### Brief
Would you please return the lines of the entries below starting at the line that has "Se 3.972 13.997 10.062" and ending at the line that has "Se 3.916 4.713 20.738", both included, exactly as they are?

### Entries shown
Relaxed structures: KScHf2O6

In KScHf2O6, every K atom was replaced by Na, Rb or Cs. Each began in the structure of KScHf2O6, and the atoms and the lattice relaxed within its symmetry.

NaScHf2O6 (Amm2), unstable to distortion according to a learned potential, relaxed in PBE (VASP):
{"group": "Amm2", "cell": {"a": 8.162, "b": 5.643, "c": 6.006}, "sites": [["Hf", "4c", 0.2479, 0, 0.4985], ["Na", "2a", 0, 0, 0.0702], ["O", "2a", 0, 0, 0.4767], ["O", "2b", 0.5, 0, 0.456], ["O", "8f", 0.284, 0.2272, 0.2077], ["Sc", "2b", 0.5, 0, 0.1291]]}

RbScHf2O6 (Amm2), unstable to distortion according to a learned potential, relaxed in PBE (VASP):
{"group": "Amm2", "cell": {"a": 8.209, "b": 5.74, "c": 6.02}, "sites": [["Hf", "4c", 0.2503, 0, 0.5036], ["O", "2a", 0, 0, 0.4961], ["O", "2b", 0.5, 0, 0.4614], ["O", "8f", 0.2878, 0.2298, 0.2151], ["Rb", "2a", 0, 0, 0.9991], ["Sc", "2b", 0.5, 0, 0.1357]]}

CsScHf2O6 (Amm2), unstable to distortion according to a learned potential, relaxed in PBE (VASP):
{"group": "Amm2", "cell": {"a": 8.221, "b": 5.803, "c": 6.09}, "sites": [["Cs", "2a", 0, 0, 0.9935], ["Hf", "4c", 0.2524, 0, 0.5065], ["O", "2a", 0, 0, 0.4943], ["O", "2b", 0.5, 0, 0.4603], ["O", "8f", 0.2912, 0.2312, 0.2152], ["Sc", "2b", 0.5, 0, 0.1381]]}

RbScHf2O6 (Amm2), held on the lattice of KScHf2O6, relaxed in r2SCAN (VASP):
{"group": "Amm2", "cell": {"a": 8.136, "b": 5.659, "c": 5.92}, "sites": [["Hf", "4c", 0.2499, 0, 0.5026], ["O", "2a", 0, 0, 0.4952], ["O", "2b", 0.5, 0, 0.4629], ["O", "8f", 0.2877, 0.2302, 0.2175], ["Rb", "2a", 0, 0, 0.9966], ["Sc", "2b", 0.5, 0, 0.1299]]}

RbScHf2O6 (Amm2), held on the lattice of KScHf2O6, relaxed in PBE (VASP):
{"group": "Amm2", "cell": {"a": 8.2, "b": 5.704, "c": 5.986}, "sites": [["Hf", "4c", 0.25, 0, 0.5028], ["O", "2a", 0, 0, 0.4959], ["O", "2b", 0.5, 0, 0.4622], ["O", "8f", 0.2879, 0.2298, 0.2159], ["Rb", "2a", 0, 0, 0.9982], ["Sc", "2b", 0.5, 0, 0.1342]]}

--

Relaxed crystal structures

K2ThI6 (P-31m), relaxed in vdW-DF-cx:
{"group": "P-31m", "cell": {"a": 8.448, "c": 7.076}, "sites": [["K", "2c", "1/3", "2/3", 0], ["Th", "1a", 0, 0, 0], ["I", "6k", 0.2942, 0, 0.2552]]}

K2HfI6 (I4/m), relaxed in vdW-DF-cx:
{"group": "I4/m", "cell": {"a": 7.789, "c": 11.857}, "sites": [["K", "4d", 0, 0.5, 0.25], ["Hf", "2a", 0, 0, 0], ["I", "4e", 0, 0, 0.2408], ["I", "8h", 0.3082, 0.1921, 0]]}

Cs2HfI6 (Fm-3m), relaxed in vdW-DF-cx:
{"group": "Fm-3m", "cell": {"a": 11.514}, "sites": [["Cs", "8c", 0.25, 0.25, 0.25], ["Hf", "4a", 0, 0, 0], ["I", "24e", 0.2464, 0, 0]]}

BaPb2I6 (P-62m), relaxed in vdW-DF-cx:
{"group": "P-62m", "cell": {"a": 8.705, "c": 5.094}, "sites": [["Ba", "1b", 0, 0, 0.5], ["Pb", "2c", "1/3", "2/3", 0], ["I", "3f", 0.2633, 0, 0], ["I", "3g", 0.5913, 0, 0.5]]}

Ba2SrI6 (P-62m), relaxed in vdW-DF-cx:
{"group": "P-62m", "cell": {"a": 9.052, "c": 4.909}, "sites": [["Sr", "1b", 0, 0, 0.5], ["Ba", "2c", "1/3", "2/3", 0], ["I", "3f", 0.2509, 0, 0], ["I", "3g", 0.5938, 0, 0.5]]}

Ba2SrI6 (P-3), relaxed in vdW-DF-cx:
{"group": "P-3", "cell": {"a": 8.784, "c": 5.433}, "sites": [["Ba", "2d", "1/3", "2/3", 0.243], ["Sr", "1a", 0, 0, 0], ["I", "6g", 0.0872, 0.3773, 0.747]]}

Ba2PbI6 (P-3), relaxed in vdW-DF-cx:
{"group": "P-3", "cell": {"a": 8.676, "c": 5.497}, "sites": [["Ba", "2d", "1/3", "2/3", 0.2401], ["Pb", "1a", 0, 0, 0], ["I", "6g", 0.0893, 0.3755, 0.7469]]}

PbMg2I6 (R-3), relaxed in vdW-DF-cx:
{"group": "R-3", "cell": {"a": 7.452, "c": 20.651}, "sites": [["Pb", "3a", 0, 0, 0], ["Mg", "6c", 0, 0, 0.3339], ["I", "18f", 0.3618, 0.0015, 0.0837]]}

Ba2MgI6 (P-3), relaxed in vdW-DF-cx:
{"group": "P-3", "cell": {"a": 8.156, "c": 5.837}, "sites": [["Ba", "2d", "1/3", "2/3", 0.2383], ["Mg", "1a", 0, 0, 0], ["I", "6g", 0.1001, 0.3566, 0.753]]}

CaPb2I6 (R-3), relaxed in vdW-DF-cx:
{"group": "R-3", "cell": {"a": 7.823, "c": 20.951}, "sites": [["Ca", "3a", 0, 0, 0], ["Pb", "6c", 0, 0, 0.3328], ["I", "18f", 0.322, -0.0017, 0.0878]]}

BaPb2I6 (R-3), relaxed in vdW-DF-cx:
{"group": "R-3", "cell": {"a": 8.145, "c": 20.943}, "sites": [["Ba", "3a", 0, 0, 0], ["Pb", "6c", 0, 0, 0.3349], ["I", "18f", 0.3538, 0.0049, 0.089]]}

---

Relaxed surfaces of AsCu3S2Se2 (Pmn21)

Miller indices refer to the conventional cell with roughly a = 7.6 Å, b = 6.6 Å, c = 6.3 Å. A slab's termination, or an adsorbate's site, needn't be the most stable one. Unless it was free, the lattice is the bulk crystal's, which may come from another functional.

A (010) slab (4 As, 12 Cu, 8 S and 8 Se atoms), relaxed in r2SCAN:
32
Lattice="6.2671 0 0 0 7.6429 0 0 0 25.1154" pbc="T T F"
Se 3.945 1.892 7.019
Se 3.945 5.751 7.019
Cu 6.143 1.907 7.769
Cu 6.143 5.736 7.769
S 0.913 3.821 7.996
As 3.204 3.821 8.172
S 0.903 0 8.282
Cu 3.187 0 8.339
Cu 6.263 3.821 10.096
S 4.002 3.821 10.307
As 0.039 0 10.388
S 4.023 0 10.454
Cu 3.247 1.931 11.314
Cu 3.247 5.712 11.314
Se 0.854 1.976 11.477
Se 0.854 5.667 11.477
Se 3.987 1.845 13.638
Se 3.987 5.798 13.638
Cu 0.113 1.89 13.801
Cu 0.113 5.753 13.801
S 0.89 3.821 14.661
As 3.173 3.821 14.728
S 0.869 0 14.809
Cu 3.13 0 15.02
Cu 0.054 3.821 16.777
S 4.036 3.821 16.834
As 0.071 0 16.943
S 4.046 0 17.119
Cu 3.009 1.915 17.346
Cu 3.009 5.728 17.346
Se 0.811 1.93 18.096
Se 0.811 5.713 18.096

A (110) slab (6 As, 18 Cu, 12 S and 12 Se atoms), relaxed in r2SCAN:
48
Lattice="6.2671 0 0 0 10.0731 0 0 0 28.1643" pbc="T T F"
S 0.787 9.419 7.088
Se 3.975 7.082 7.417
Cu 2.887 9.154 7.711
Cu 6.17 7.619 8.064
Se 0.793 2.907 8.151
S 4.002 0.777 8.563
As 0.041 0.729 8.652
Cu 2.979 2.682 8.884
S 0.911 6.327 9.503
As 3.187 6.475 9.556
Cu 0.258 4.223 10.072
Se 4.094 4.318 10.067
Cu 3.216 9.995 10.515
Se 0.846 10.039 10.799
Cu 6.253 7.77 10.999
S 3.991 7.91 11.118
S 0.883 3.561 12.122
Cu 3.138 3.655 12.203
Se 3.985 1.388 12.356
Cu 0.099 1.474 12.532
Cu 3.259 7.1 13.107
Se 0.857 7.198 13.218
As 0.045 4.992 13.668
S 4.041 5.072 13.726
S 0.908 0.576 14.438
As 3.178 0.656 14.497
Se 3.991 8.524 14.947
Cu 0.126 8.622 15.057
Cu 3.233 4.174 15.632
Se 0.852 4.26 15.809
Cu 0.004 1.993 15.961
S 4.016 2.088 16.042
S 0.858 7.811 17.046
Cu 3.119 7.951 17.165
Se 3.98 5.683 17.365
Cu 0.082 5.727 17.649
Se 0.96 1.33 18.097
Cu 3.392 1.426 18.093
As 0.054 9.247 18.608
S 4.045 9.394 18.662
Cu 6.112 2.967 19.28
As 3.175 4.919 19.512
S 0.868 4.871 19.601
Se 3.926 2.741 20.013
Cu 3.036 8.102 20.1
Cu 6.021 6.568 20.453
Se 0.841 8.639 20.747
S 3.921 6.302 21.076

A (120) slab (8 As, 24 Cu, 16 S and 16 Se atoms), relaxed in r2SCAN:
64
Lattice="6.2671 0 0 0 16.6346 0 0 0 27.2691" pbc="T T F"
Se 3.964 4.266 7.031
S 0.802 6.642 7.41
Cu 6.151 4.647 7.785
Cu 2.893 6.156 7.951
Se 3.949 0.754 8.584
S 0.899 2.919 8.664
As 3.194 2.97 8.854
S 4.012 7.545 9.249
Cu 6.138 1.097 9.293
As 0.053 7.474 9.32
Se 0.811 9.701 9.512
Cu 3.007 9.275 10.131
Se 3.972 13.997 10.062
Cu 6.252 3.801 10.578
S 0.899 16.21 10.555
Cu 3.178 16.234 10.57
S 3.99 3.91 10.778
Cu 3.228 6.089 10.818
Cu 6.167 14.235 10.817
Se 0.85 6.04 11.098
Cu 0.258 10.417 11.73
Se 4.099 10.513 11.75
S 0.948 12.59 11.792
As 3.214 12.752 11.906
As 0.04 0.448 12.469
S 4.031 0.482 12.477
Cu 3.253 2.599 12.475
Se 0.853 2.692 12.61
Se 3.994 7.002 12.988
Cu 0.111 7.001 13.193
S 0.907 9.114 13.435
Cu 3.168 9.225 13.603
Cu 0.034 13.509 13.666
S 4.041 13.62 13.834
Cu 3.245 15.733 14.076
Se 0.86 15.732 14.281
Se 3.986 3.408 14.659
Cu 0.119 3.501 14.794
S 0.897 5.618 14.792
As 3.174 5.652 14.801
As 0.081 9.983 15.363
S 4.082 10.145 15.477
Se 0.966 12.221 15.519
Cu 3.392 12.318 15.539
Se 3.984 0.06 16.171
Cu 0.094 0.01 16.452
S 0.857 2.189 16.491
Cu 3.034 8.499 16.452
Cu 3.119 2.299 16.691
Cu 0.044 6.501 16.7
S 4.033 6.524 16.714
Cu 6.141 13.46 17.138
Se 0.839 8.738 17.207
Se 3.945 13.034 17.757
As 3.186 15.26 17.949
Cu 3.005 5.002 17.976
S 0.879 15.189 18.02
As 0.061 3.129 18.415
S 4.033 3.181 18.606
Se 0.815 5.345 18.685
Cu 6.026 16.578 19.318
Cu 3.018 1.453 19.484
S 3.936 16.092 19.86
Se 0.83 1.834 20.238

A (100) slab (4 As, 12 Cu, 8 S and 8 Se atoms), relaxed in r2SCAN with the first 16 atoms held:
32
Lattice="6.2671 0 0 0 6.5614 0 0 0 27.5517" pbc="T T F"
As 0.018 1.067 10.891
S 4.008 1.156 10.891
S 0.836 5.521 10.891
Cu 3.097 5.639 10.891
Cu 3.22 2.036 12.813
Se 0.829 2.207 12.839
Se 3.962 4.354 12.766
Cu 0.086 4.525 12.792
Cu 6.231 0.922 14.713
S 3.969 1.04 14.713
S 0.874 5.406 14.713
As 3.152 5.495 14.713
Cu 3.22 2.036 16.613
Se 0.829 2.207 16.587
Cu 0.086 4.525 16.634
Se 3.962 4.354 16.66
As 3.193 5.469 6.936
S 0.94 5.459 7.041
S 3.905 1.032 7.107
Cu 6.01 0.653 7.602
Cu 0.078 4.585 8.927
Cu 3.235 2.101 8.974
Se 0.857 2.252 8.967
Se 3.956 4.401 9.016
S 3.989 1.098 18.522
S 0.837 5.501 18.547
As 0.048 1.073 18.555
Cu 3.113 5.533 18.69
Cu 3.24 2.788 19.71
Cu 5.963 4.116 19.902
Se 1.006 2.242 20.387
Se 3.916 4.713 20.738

### Answer
Se 3.972 13.997 10.062
Cu 6.252 3.801 10.578
S 0.899 16.21 10.555
Cu 3.178 16.234 10.57
S 3.99 3.91 10.778
Cu 3.228 6.089 10.818
Cu 6.167 14.235 10.817
Se 0.85 6.04 11.098
Cu 0.258 10.417 11.73
Se 4.099 10.513 11.75
S 0.948 12.59 11.792
As 3.214 12.752 11.906
As 0.04 0.448 12.469
S 4.031 0.482 12.477
Cu 3.253 2.599 12.475
Se 0.853 2.692 12.61
Se 3.994 7.002 12.988
Cu 0.111 7.001 13.193
S 0.907 9.114 13.435
Cu 3.168 9.225 13.603
Cu 0.034 13.509 13.666
S 4.041 13.62 13.834
Cu 3.245 15.733 14.076
Se 0.86 15.732 14.281
Se 3.986 3.408 14.659
Cu 0.119 3.501 14.794
S 0.897 5.618 14.792
As 3.174 5.652 14.801
As 0.081 9.983 15.363
S 4.082 10.145 15.477
Se 0.966 12.221 15.519
Cu 3.392 12.318 15.539
Se 3.984 0.06 16.171
Cu 0.094 0.01 16.452
S 0.857 2.189 16.491
Cu 3.034 8.499 16.452
Cu 3.119 2.299 16.691
Cu 0.044 6.501 16.7
S 4.033 6.524 16.714
Cu 6.141 13.46 17.138
Se 0.839 8.738 17.207
Se 3.945 13.034 17.757
As 3.186 15.26 17.949
Cu 3.005 5.002 17.976
S 0.879 15.189 18.02
As 0.061 3.129 18.415
S 4.033 3.181 18.606
Se 0.815 5.345 18.685
Cu 6.026 16.578 19.318
Cu 3.018 1.453 19.484
S 3.936 16.092 19.86
Se 0.83 1.834 20.238

A (100) slab (4 As, 12 Cu, 8 S and 8 Se atoms), relaxed in r2SCAN with the first 16 atoms held:
32
Lattice="6.2671 0 0 0 6.5614 0 0 0 27.5517" pbc="T T F"
As 0.018 1.067 10.891
S 4.008 1.156 10.891
S 0.836 5.521 10.891
Cu 3.097 5.639 10.891
Cu 3.22 2.036 12.813
Se 0.829 2.207 12.839
Se 3.962 4.354 12.766
Cu 0.086 4.525 12.792
Cu 6.231 0.922 14.713
S 3.969 1.04 14.713
S 0.874 5.406 14.713
As 3.152 5.495 14.713
Cu 3.22 2.036 16.613
Se 0.829 2.207 16.587
Cu 0.086 4.525 16.634
Se 3.962 4.354 16.66
As 3.193 5.469 6.936
S 0.94 5.459 7.041
S 3.905 1.032 7.107
Cu 6.01 0.653 7.602
Cu 0.078 4.585 8.927
Cu 3.235 2.101 8.974
Se 0.857 2.252 8.967
Se 3.956 4.401 9.016
S 3.989 1.098 18.522
S 0.837 5.501 18.547
As 0.048 1.073 18.555
Cu 3.113 5.533 18.69
Cu 3.24 2.788 19.71
Cu 5.963 4.116 19.902
Se 1.006 2.242 20.387
Se 3.916 4.713 20.738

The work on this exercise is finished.